This hub is a single planning document that helps you map your situation to the right agreements and letters, then organize the information needed to draft them. Instead of starting from scratch, you identify your current stage, choose the documents that match your goals, and collect the facts that will drive the terms. The hub can also reduce confusion by keeping dates, contacts, and priorities in one place. It is designed to support clearer conversations and faster drafting, whether you are working directly with the other party, using mediation, or preparing materials for an attorney.
How do I decide which agreement to start with if we are still living under one roof?
If you are separating while sharing a home, it often helps to start with a short agreement focused on day-to-day logistics: household expense split, use of spaces, boundaries, and a plan for move-out decisions. The goal is to stabilize routines while you gather financial and property details for longer documents. If children are involved, a temporary parenting schedule can be drafted alongside those household rules. The hub supports that approach by letting you choose a “during separation under one roof” option first, then build toward broader terms once you have inventory lists and budget numbers.
What information should I gather before drafting any terms?
The most useful starting set is names and contact details, key dates, and a snapshot of finances. That includes a separation date, planned move-out dates, incomes, recurring monthly bills, and a list of major assets and debts. If children are involved, gather school and childcare information, current schedules, and healthcare coverage details. You do not need perfect numbers to begin, but you do need a shared list of what must be addressed. The hub’s checklist is designed to reduce missed items by grouping information into people and dates, children, income/support, property/debts, and practical logistics.
How can the hub help reduce conflict during move-out planning?

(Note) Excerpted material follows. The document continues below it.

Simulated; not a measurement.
{"formula": "C4H3NO4S4", "space_group": "P2_1/c", "property": "effective masses", "method": {"name": "r²SCAN+rVV10 without spin–orbit coupling or phonons, as the bare bands' conductivity masses, averaged over each edge's carriers at 300 K", "program": "The DFT code and BoltzTraP2 26.3.1"}, "notes": ["A carrier's mass is the harmonic mean over directions.", "The distance to the next band is the least at one k-point, among the states within 0.1 eV of the edge.", "Values are capped at 50 mₑ. A heavier mass is only rough, and the interpolation's noise can make it far too light.", "Coordinates of k are in the reciprocal axes of the conventional cell."], "caution": "Some of these results are doubtful; see the notes after them.", "values": {"electron_mass_mₑ": 3.1, "electron_masses_by_direction_mₑ": {"along a": 1.1, "normal to the ab plane": 13, "along b": "over 50"}, "electron_density_of_states_mass_mₑ": 8.2, "effective_density_of_conduction_states_at_300_K_per_cm3": 5.9e+20, "conduction_bottom_at": "near k = (0.49, 0, −0.13)", "distance_to_the_next_conduction_band_eV": 0.0, "hole_mass_mₑ": 3.1, "hole_masses_by_direction_mₑ": {"at 18° from [10−1]": 1.9, "at 12° from [101]": 2.5, "along b": 31}, "hole_density_of_states_mass_mₑ": 4.7, "effective_density_of_valence_states_at_300_K_per_cm3": 2.5e+20, "valence_top_at": "near k = (0, 0.17, 0.44)", "distance_to_the_next_valence_band_eV": 0.0}, "structure": {"cell": {"a": 6.689, "b": 16.054, "c": 7.478, "beta": 94.39}, "sites": [["C", "4e", 0.0065, 0.0366, 0.2448], ["C", "4e", 0.0279, 0.6793, 0.3205], ["C", "4e", 0.0889, 0.1094, 0.1646], ["C", "4e", 0.1722, 0.5525, 0.1817], ["H", "4e", -0.0011, 0.7424, 0.3617], ["H", "4e", 0.2709, 0.5107, 0.1173], ["H", "4e", 0.4489, 0.2166, 0.8347], ["O", "4e", 0.1637, 0.1388, 0.6616], ["O", "4e", 0.3231, 0.2402, 0.4817], ["O", "4e", 0.4378, 0.0955, 0.4849], ["O", "4e", 0.4888, 0.6807, 0.7563], ["N", "4e", 0.3304, 0.5073, 0.6236], ["S", "4e", 0.1575, 0.5495, 0.7302], ["S", "4e", 0.2319, 0.6548, 0.2101], ["S", "4e", 0.3108, 0.0893, 0.0727], ["S", "4e", 0.3488, 0.1618, 0.5835]], "relaxed_in": "r²SCAN+rVV10", "starting_structure": "a measured one from the Crystallography Open Database"}, "ground_state": {"method": "r²SCAN+rVV10", "program": "dft", "energy_above_hull_meV_per_atom": 290, "magnetic_order": "none"}, "notes_on_the_results": {"notes": ["Electrons, whose edge lies at a point near k = (0.49, 0, −0.13): 1.14 mₑ along a, 12.6 normal to the ab plane and 1300 along b, with a harmonic mean of 3.14. Their density-of-states mass, with all bands and valleys, is 8.24 mₑ. Two bands meet at the edge, to within 5 meV.", "HSE06 puts the valence top at zone-boundary point k = (0, 0.5, 0.5), so the holes' masses may differ from these.", "The remaining notes are on the crystal's structure and ground state.", "In our tests on crystals of molecules, so narrow a gap in r²SCAN+rVV10 was typically 25 to 40% narrower than HSE06's, which may itself be too narrow."], "on_the_method": {"known_error": "We have no test on crystals of molecules or on bands as narrow as its electrons' and holes', whose masses depend strongly on the functional, and whose real carriers often hop as small polarons."}}, "run_times": {"this_property": ["r²SCAN+rVV10 single point with band energies, 6 runs (64 atoms, 12 k-points): from 14 s (bands at 2 k-points) to 2.9 min (bands at 320 k-points) on 16 vCPUs (Intel Xeon), summing to 11 min.", "BoltzTraP2, band interpolation and Boltzmann transport (64 atoms, 8 bands, 407 irreducible k-points): 6 s on 4 vCPUs (AMD EPYC).", "Together these used 2.8 vCPU-hours."]}}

Move-outs create conflict when expectations are unclear about timing, what property can be removed, who pays which bills, and how keys and access will be handled. The hub encourages you to select a move-out agreement module and to capture specific dates, responsibilities, and handoff steps. That structure helps shift conversations from accusations to logistics, because each issue becomes a fill-in term rather than an open-ended debate. The hub also prompts you to identify what must be documented, such as shared subscriptions, utility accounts, and forwarding plans, which are common sources of post-move misunderstandings.

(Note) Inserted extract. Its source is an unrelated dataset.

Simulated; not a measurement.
{"formula": "Ta3Sn", "space_group": "Pm-3n", "property": "Raman spectrum", "method": {"name": "harmonic modes at Γ, from force constants by perturbation theory in r²SCAN", "program": "The DFT code, with our own scripts for the modes and their symmetries", "known_error": "In our tests on 8 metals, half of 23 measured Raman lines were met within 2.1%, but three were 13 to 15% off."}, "notes": ["The lines' areas aren't calculated.", "The k-points can move a metal's low modes far: in our tests a denser mesh raised one by half in one metal, and made a large imaginary one real in another.", "The values leave out spin–orbit coupling."], "caution": "Some of these results are doubtful; see the notes after them.", "values": {"lines_allowed_by_symmetry": 2, "strongest_line_cm-1": null, "strongest_line_percent_of_area": null, "strongest_line_efficiency_1e-9_per_cm_per_sr": null, "total_efficiency_1e-9_per_cm_per_sr": null, "lines": [{"frequency_cm-1": 93, "symmetry": "T2g", "kinetic_energy_and_motion": "Ta 100%"}, {"frequency_cm-1": 177, "symmetry": "Eg", "kinetic_energy_and_motion": "Ta 100%"}], "optical_modes_by_where_symmetry_allows_them": {"Raman": "Eg + T2g", "infrared": "2T1u", "neither Raman nor infrared": "A2g + T1g + 2T2u"}}, "structure": {"cell": {"a": 5.293}, "sites": [["Ta", "6c", 0.25, 0, 0.5], ["Sn", "2a", 0, 0, 0]], "relaxed_in": "r²SCAN", "starting_structure": "a measured one from the Crystallography Open Database"}, "ground_state": {"method": "r²SCAN", "program": "dft", "energy_above_hull_meV_per_atom": 0, "magnetic_order": "none"}, "notes_on_the_results": {"notes": ["In r²SCAN the crystal has no gap, so any laser would be in resonance.", "A separate calculation of its harmonic spectrum, by frozen waves, found no imaginary mode at its own wavevectors."]}, "run_times": {"this_property": ["r²SCAN DFPT Γ-point phonons with their ground state (8 atoms, 686 k-points): 2.8 min on 16 vCPUs (AMD EPYC)."]}}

Can this hub be used for domestic partners or long-term cohabitants?
Yes. The hub is structured around shared issues — housing, bills, property, debts, parenting, and logistics — rather than a single relationship label. You can select the relationship type at the top and then choose only the agreement types that match your situation. For example, long-term cohabitants may prioritize property and debt allocation, while domestic partners may also need planning around parenting and support expectations. The point is to create a written framework for decisions and responsibilities during a transition. If you are unsure what applies, the hub helps you list questions and assemble facts before drafting detailed terms.

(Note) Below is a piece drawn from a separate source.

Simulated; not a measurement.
{"formula": "Cu2ZnGeSe4", "space_group": "I-4", "property": "the gap in a hybrid whose exact exchange follows the crystal's screening at every distance", "method": {"name": "a range-separated dielectric-dependent hybrid, starting from the crystal as relaxed in r²SCAN", "program": "dft", "run_in": "DD-RSH-CAM with spin–orbit coupling", "in_general": "DD-RSH-CAM (Chen et al., 2018, Phys. Rev. Materials 2, 073803) has full exact exchange at short range, and at long range a share 1/ε∞, by r²SCAN. Elements beyond Ni bring spin–orbit coupling, except beside some lanthanides. Zero-point motion is omitted. On 37 semiconductors without O or Cu, at measured cells, its mean error was 0.16 eV, and plain HSE06's 0.22. Many oxides' gaps are 0.5 to 1 eV too wide. The DFT code gives the permittivity, the screening and the levels. Our own scripts fit the range, and find the band edges, taking levels between the k-mesh's points from a like hybrid of shorter range.", "caveats": ["In our tests DD-RSH-CAM gives Cu₂O its measured gap, but makes those of CuCl, CuBr and CuI 0.5 to 0.8 eV too wide."]}, "notes": ["The DFT code calculated the crystal as relaxed in r²SCAN, with no atom moved, and made its orbitals self-consistent in the dielectric-dependent hybrid DD-RSH-CAM. Here its share of exact exchange falls from 100% at short range to 8.5% at long range, and the rest is PBE's. The share is half way down when two electrons are 0.39 Å apart.", "In our tests DD-RSH-CAM gives Cu₂O its measured gap, but makes those of CuCl, CuBr and CuI 0.5 to 0.8 eV too wide."], "values": {"band_gap_by_DD-RSH-CAM_in_eV": 1.34, "excess_of_the_least_direct_gap_over_the_band_gap_by_DD-RSH-CAM_in_eV": 0, "electronic_permittivity_by_r²SCAN": 11.82, "inverse_range_of_the_screening_in_Å⁻¹": 1.21}, "structure": {"cell": {"a": 5.599, "c": 11.109}, "sites": [["Cu", "2a", 0, 0, 0], ["Cu", "2c", 0, 0.5, 0.25], ["Zn", "2b", 0, 0, 0.5], ["Ge", "2d", 0, 0.5, 0.75], ["Se", "8g", 0.2462, 0.2452, 0.1256]], "relaxed_in": "r²SCAN", "starting_structure": "a calculated one from the Open Quantum Materials Database"}, "notes_on_the_results": {"notes": ["The share at long range is the inverse of the electronic permittivity, which by perturbation theory in r²SCAN is 11.8, the mean of the principal values 11.7, 11.7 and 12.0.", "The inverse range, μ = 1.21 Å⁻¹, is fitted to the screening, as calculated at 710 wavevectors in the random-phase approximation on r²SCAN's bands.", "Band gap in DD-RSH-CAM, with spin–orbit coupling: 1.34 eV, direct, at Γ. Without the coupling the band gap is 1.42 eV."]}, "run_times": {"this_calculation": ["r²SCAN DFPT permittivity and Born charges with their ground state (8 atoms, 245 k-points, further k-points of its own for the field's response): 51 s on 16 vCPUs (AMD EPYC).", "RPA@r²SCAN dielectric matrix at one q-point with its ground state (8 atoms, 4 k-points, 726 empty bands, 150 eV screening cutoff): 14 s on 16 vCPUs (AMD EPYC).", "DD-RSH-CAM single point (8 atoms, 5×5×5 k-mesh): 1.8 min on 16 vCPUs (AMD EPYC).", "DD-RSH-CAM's screened stand-in single point with band energies (8 atoms, 5×5×5 k-mesh, bands at 1 k-point): 57 s on 16 vCPUs (AMD EPYC).", "r²SCAN+SOC single point with band energies (8 atoms, 75 k-points, with a search for the band edges over many further k-points): 12 s on 16 vCPUs (AMD EPYC).", "DD-RSH-CAM+SOC single point (8 atoms, 5×5×5 k-mesh): 7.7 min on 16 vCPUs (AMD EPYC).", "Together these used 3.1 vCPU-hours."]}}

How should I organize records and communications while we are negotiating terms?
Organization matters because separation discussions can stretch over weeks and involve many moving parts. A practical approach is to keep one folder for core documents, one for financial statements, and one for communications, with a simple naming system tied to dates. The hub’s modules encourage you to list what records to preserve, where they are stored, and who has access, which reduces confusion later. The goal is not surveillance; it is consistent documentation of shared facts like balances, payments, and schedules. Clean records also help mediation sessions stay focused, because you can point to the same reference set.
Can AI Lawyer generate the individual agreements selected in the hub?
Yes. If you complete the hub’s selections and checklist fields, AI Lawyer can use that information to draft matching agreements and letters in a consistent style. That can include temporary separation terms, move-out logistics, parenting schedules, support terms, and debt allocation drafts, depending on what you selected. You still control the decisions and the numbers, but using one hub as the input reduces repeated data entry and keeps names, dates, and responsibilities consistent across documents. If you later change a date or priority, updating the hub first can make it easier to update downstream drafts in a coordinated way.